- _DIRECTIONS FOR THIS TASK_:
According to the text on voluntary share capital contributions, on which dates each year is interest paid?

::: QUOTED PASSAGE

Voluntary Social Capital
Voluntary Contributions to Share Capital
Investing in “CONSUM, S.COOP.V.” is of interest to you. If you are a member (consumer or employee) of the Cooperative you can subscribe to voluntary share capital contributions with excellent returns. These are their main features:
Who can subscribe:
- Consumer members who reside in Spain.
- Employee members.
Method of payment:
Payment may be made by bank transfer or deposit into an account. Cash payments are not accepted.
Nominal value of each contribution:
Contribution amount - Contributions of 150 euros and multiples of this amount.
Maximum limit per member - There is a maximum limit per member contribution which will be determined by the Governing Council of the Cooperative at any given time and which is currently set at 81.000 euros in total for all issues. Therefore, no member can hold subscribed contributions with a total cumulative amount exceeding 81.000 euros.
Nominal interest rate:
Rate - The contributions enable the holder to receive an annual interest rate set by the Governing Council for each issue. This rate remains for the full six-month period and applies to both the current and previous issues.
Current rate - The current interest rate is 2.5 % gross per annum and is in force until 30 June 2026.
Interest rate variation – Every six months, coinciding with the payment of interest, the interested party is informed of the new interest rate that is in force for the following period.
Payment of interest:
Value date – The value date from which interest will commence to accrue in the member’s favour will be the day following the effective payment of the amount corresponding to the subscribed contributions.
An “effective payment” (deposit into the account or bank transfer in favour of “CONSUM, S. COOP. V.”) will be understood as the date on which the amount is credited to the Cooperative’s account.
Method – Exclusively by bank transfer to the account indicated by the subscriber. It is an essential requirement that the member notifies the Cooperative of a bank account number (IBAN code) to which the accrued interest will be paid using the communication form created for this purpose by the Cooperative. No voluntary contribution will be accepted unless it is accompanied by the corresponding bank account number. This requirement applies to both current and previous issues.
Payment dates - Payment of interest is made bi-annually on 30 June and 31 December each year.
Legal consideration and withholding – The interest paid constitutes income from movable capital and is subject to withholding at the rate in force at any given time. It is currently 19%.
Annual withholding certificate – A corresponding annual withholding certificate will be issued to the interested party for the purpose of filing their personal income tax.
Method of subscribing to the contributions:
Consumer members – Any consumer member that is interested in subscribing to and paying voluntary share capital contributions may contact the Director or Store Manager where they normally shop.
Employee members – Any employee member that is interested in subscribing to and paying in voluntary share capital contributions may contact the Director or Store Manager where they normally shop. Staff at the Silla head office can also contact the person responsible for Voluntary Share Capital in the Finance Department.

::::::
::: EXCERPTED DATA

Formula & Space group & System & Method & Remark & Result \\
\hline
PtCoSi2 & Pmn21 & - & MACE-MPA-0 (machine-learned potential) & - & formation energy -0.6 eV/atom \\
SnGeRhVTe6 & - & sheet, +2.4% biaxial strain in its plane & HSE & doubtful & electron affinity 4.3 eV \\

Simulation summary

## BeGeCTe (I2₁2₁2₁), -2.4% uniaxial strain along [100]
PBEsol results
mean atomic volume: 16.5 Å3/atom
crystal; space group; theory; remark; enthalpy of mixing ΔH_mix from the R3m end members MgCdSeTe and ZnCdSeTe [meV per atom]
monoclinic Cd₃ZnMg₂Se₃Te₃; Cm; r2SCAN+rVV10; doubtful: it includes the strain energy of another functional's geometry; 0.580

Simulation summary

NiPd₉Fe₂ (P4/mmm, No. 123) by r2SCAN+rVV10 -> N(E) within ~0.4 eV of EF 0.814 states/eV per atom, degree of spin polarisation around EF -46.37 %, largest local spin magnetic moment μ_spin 3.558 Bohr magnetons
CuPt₆Sb (Fm3̄m, No. 225), bismuth-for-antimony substitution, substitution level 1/4 by hybrid DFT (HSE06) -> N(E) within ~0.4 eV of EF 0.494 states/eV per atom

DFT results

PbCdBr4 (No. 10) by PBE0 -> calculated band gap 4.2 eV
Zr10AlPb6Sn (No. 162) by r2SCAN meta-GGA -> a-axis length 8.879 Å, unit-cell edge length c 5.978 Å, crystallographic density D_x 9.363 g/cm3, average nearest-neighbor distance ⟨d_NN⟩ 2.926 Å, minimum first-shell coordination distance d_min of Pb 3.027 Å, longest Pb–neighbour distance in the first coordination sphere 3.753 Å
Fe3Co4Pt (No. 65), uniaxially strained by +2.4% along [001] by DFT (PBEsol) -> magnetization M 1.9 μB/atom
CoNiF4 (No. 65) by SevenNet-0 (machine-learned potential) (remark: without LO-TO splitting) -> highest Γ-point phonon frequency 429 cm^-1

Simulation summary

Calculations on orthorhombic AlB$_2$P$_2$As in Imm2, #44 (under biaxial strain of -0.5% in the (100) plane) with HSE yield a longest P–X distance (X = first-shell neighbor) of 2.028 Å and a strain component in the direction normal to (100) of 0.223 %.
With GGA-PBEsol, we obtain for orthorhombic Ga$_2$AlN$_2$P in Imm2, #44 (under biaxial strain of +2.4% in the (001) plane) a longest P–X distance (X = first-shell neighbor) of 2.328 Å and a strain component in the direction normal to (001) of -2.711 %.
With r²SCAN, we obtain for monoclinic InAl$_3$N$_3$P in Pm, #6 (under biaxial strain of -0.75% in the (001) plane) a longest P–X distance (X = first-shell neighbor) of 2.329 Å and a strain component in the direction normal to (001) of 0.533 %.
Calculations on triclinic OsSi$_4$P$_4$ in P1, #1 (under uniaxial strain of -1.5% in the [010] direction) with r²SCAN yield a longest P–X distance (X = first-shell neighbor) of 2.440 Å and a mean ε$_{trans}$ of 0.338 %.
Calculations on orthorhombic Al$_2$PAsO$_8$ in Cmmm, #65 with HSE yield a longest P–X distance (X = first-shell neighbor) of 1.734 Å.
With r²SCAN, we obtain for orthorhombic ordered AlP$_{0.5}$Sb$_{0.5}$ in Pmc2$_1$, #26 (under uniaxial strain of +2.4% in the [001] direction) a longest P–X distance (X = first-shell neighbor) of 2.432 Å and a mean ε$_{trans}$ of -0.429 %.
Calculations on orthorhombic HgP$_2$ in Pna2$_1$, #33 (under uniaxial strain of -1.5% in the [001] direction) with r²SCAN yield a longest P–X distance (X = first-shell neighbor) of 2.559 Å and a mean ε$_{trans}$ of 0.466 %.
With HSE, we obtain for orthorhombic CoPS in Pmn2$_1$, #31 a longest P–X distance (X = first-shell neighbor) of 2.228 Å.
Calculations on Sr4NiPtCu2P4 in Imm2 (-2% biaxial strain in the (001) plane) with r²SCAN yield a longest P–X distance (X = first-shell neighbor) of 2.459 Å and a strain component in the direction normal to (001) of 1.290 %.
Calculations on PSF3 in Pmn21 (at 1.5 GPa) with HSE06+D3 yield a longest P–X distance (X = first-shell neighbor) of 1.536 Å.
Calculations on orthorhombic Ga$_2$Al$_3$P$_4$As in Imm2, #44 (P = 4 GPa) with HSE yield a longest P–X distance (X = first-shell neighbor) of 2.345 Å and a relative volume change of -4.151 %.
Calculations on Ga4AlP4Sb in Imm2 (-2% biaxial strain in the (001) plane) with HSE yield a longest P–X distance (X = first-shell neighbor) of 2.379 Å and a strain component in the direction normal to (001) of 1.734 %.
Calculations on monoclinic NbP$_2$ in C2/m, #12 (under biaxial strain of +1% in the (001) plane) with r²SCAN yield a longest P–X distance (X = first-shell neighbor) of 2.936 Å and a strain component in the direction normal to (001) of -0.656 %.
With r²SCAN, we obtain for orthorhombic Rh$_3$AsP in I2$_1$2$_1$2$_1$, #24 (under biaxial strain of +1.6% in the (100) plane) a longest P–X distance (X = first-shell neighbor) of 2.537 Å and a strain component in the direction normal to (100) of -1.678 %.
Calculations on orthorhombic InAl$_3$P$_3$As in Pmm2, #25 with r²SCAN yield a longest P–X distance (X = first-shell neighbor) of 2.533 Å.
With r²SCAN, we obtain for orthorhombic AgPS in Pnma, #62 a longest P–X distance (X = first-shell neighbor) of 2.408 Å.
With HSE, we obtain for Al3Ga2PAs4 in Imm2 (at 0.5 GPa) a longest P–X distance (X = first-shell neighbor) of 2.396 Å and a relative volume change of -0.636 %.
Calculations on AlBP2 in Pmn21 (+2.4% uniaxial strain along [001]) with r²SCAN yield a longest P–X distance (X = first-shell neighbor) of 2.109 Å and a mean ε$_{trans}$ of -0.289 %.
With r²SCAN, we obtain for orthorhombic GaAl$_3$N$_3$P in Amm2, #38 (under uniaxial strain of -1.5% in the [010] direction) a longest P–X distance (X = first-shell neighbor) of 2.211 Å and a mean ε$_{trans}$ of 0.412 %.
First-principles data

HoNiAl2 (Cmcm) was studied in DFT-r2SCAN (remark: 4f moments left out), where its net spin moment equals 0.0 μ_B/atom.

LiCu4FeO8 (R3m) was studied in DFT-r2SCAN (remark: the magnetic order is undecided), where its net spin moment equals 0.2 μ_B/atom.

::::::

- _TASK RESPONSE_:
30 June and 31 December.